Malta’s budget, a train derailment in Taiwan, Australia’s apology to victims of institutional child sexual abuse and Saudi’s foreign affairs minister comments on Khashoggi’s murder are amongst the main headlines one can read on the various news outlets we review.
Your morning briefing on Monday helps to start the day informed.
At least 18 people have been killed and 187 injured after a passenger trained derailed in north-east Taiwan. BBC
Saudi Arabia on Sunday called the killing of journalist Jamal Khashoggi at its Istanbul consulate a “huge and grave mistake,” but sought to shield its powerful crown prince from the widening crisis, saying Mohammed bin Salman had not been aware. Reuters
Australian Prime Minister Scott Morrison on Monday offered a rare national apology, only the second since 2008, to victims of institutional child sexual abuse and their families, bringing some survivors to tears. Reuters/Guardian
French politicians on Sunday reacted with outrage to a video of a teenager in a tough Paris suburb threatening his teacher with a fake gun. France 24
Irish voters will decide Friday whether to remove the offence of blasphemy from their constitution, in a referendum that will again test how far the country has moved from its traditional Catholic heritage. Politico
Russia has warned US president Donald Trump that his plans to ditch a key nuclear arms-control agreement risk a military escalation and will strike a major blow against global security. FT Mikhail S. Gorbachev, who called the decision reckless and not the work of “a great mind.”NYT
Prince Harry has revealed he hopes to have a baby girl with his wife the Duchess of Sussex. In the meantime the Duke of Sussex jokes plaque unveiling ‘runs in family’ as Duchess takes break from busy Australia tour. . The Telegraph
Polish voters sent a warning to Poland’s rulers in the first electoral test in three years. Local elections on Sunday saw the right-wing Law and Justice (PiS) party win nationally, according to exit polls, but the result was disappointing enough to put wind in the sails of the opposition. It also underscored how divided the country is. – Politico
Monday is budget day. This aspect was the theme addressed by Prime Minister Muscat during his Sunday speech. Muscat was quoted saying that the budget is expected to include measures to eradicate poverty. (Independent/Orizzont). L-orizzont quotes Minister Scicluna saying the this budget is expected to deliver unprecedented infrastructural works related investment and social benefits are expected to remain a priority. In-Nazzjon also reports the fact that today is budget Day. Prime Minister Muscat is quoted by The Times, as promising a Budget that gives rather than takes. In a political speech, he said Labour had a 10-year plan to transform the country and that while some people may feel like they had not yet received their dues, the Budget would seek to help everyone. He said the departure point when Labour swept to power in 2013 had been a situation where the government spending deficit had exploded, and civil servants were advising that taxes had to be increased.

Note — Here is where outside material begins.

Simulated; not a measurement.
{"formula": "HoVO4", "space_group": "I4_1/amd", "property": "the elastic constants, and the bulk, shear and Young's moduli, in a hybrid", "method": {"name": "small strains in a hybrid, starting from the crystal as relaxed in r²SCAN0", "program": "dft", "run_in": "r²SCAN0", "as_run": ["The DFT code strained the relaxed crystal in r²SCAN0. Its stresses are corrected for a coarse k-mesh by runs of r²SCAN."], "in_general": "The crystal is strained slightly along each independent direction, in the hybrid that relaxed it and its own magnetic order. Each cell's atoms are relaxed on a coarse k-mesh, and r²SCAN's change of stress on a fine one corrects for that, except in a magnetic or correlated insulator, or where a strain nearly closes r²SCAN's gap. The moduli are Hill's means at 0 K. The DFT code relaxes the crystal and each strained cell's atoms, and gives the stresses. Our own scripts combine them and fit the constants.", "caveats": ["Our PAW files hold the 4f electrons of Ho in the core, as those of a trivalent ion, so its 4f moments and levels are left out unless a method treats that shell by name."]}, "notes": ["The DFT code strained the relaxed crystal in r²SCAN0. Its stresses are corrected for a coarse k-mesh by runs of r²SCAN."], "caution": "Some of these results are doubtful; see the notes after them.", "values": {"bulk_modulus_in_GPa": 155, "shear_modulus_in_GPa": 59, "Young's_modulus_in_GPa": 158}, "structure": {"origin_choice": 2, "cell": {"a": 7.05, "c": 6.22}, "sites": [["Ho", "4a", 0, 0.75, 0.125], ["V", "4b", 0, 0.25, 0.375], ["O", "16h", 0, 0.0662, 0.2012]], "relaxed_in": "r²SCAN0", "starting_structure": "a measured one from the Crystallography Open Database"}, "notes_on_the_results": {"notes": ["Elastic constants in GPa (atoms relaxed under strains of about 1%, x along a and y in the plane of a and b): C₁₁ = 282, C₁₂ = 53.7, C₁₃ = 96.1, C₃₃ = 355, C₄₄ = 54.7, C₆₆ = 20.3.", "A polycrystal, by Hill's mean: bulk modulus 155 GPa, shear modulus 59.5 GPa, Young's modulus 158 GPa, Poisson's ratio 0.33. The crystal is so anisotropic that the mean is only a rough guide, since Reuss's and Voigt's bounds put the shear modulus between 48.1 and 70.8 GPa.", "Held at r²SCAN0's lattice and not its own, and with its atoms relaxed, r²SCAN gives a bulk modulus of 160 GPa and a shear modulus of 56.9 GPa."]}, "run_times": {"this_calculation": ["r²SCAN relaxation in a fixed cell for the elastic constants, 3 runs (12 atoms, 5×5×5 k-mesh, 4 steps): 19 to 26 s each on 4 vCPUs, summing to 67 s.", "r²SCAN relaxation in a fixed cell for the elastic constants, 2 runs (12 atoms, 5×5×5 k-mesh): 8 s (5 steps) and 9 s (6 steps) on 16 vCPUs (AMD EPYC).", "r²SCAN0 relaxation in a fixed cell for the elastic constants, 4 runs (12 atoms, 3×3×3 k-mesh): from 46 s to 86 s (both of those: 3 steps) on 16 vCPUs (AMD EPYC), summing to 4.8 min.", "r²SCAN single point for the elastic constants, 8 runs (12 atoms): from 4 s (3×3×3 k-mesh) to 6 s (5×5×5 k-mesh) on 4 vCPUs (AMD EPYC), summing to 38 s.", "Together these used 88 vCPU-minutes."]}}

In-Nazzjon gives prominence to the speech given by PN leader Adrian Delia who said that a PN government will guarantee that every Maltese and Gozitan will have a house, referring to the fact that more than 3,000 people are waiting for social housing, while the Government is planning to get 15,000 foreigners to work in Malta, every year without the necessary analysis of how this will be impacting a number of sectors, such as the rental market.
€20,000 in donations has been raised for several NGOs to move forward with an appeal against the controversial db City Centre project in Pembroke, reports The Malta Independent.
In another story, the newspaper quotes Joseph Cannataci saying that facial recognition technology is not a proportionate response to the occasional pick-pocket. The first United Nations Special Rapporteur on the right to privacy said that it is the equivalent of using a sledgehammer to drive a nail into the wall.
In-Nazzjon’s front page reports about the traffic accident which saw Chris Marlin lose his life on the night between Saturday and Sunday.
L-Orizzont publishes the report about the work done by the European Court of Auditors, as published in the annual report.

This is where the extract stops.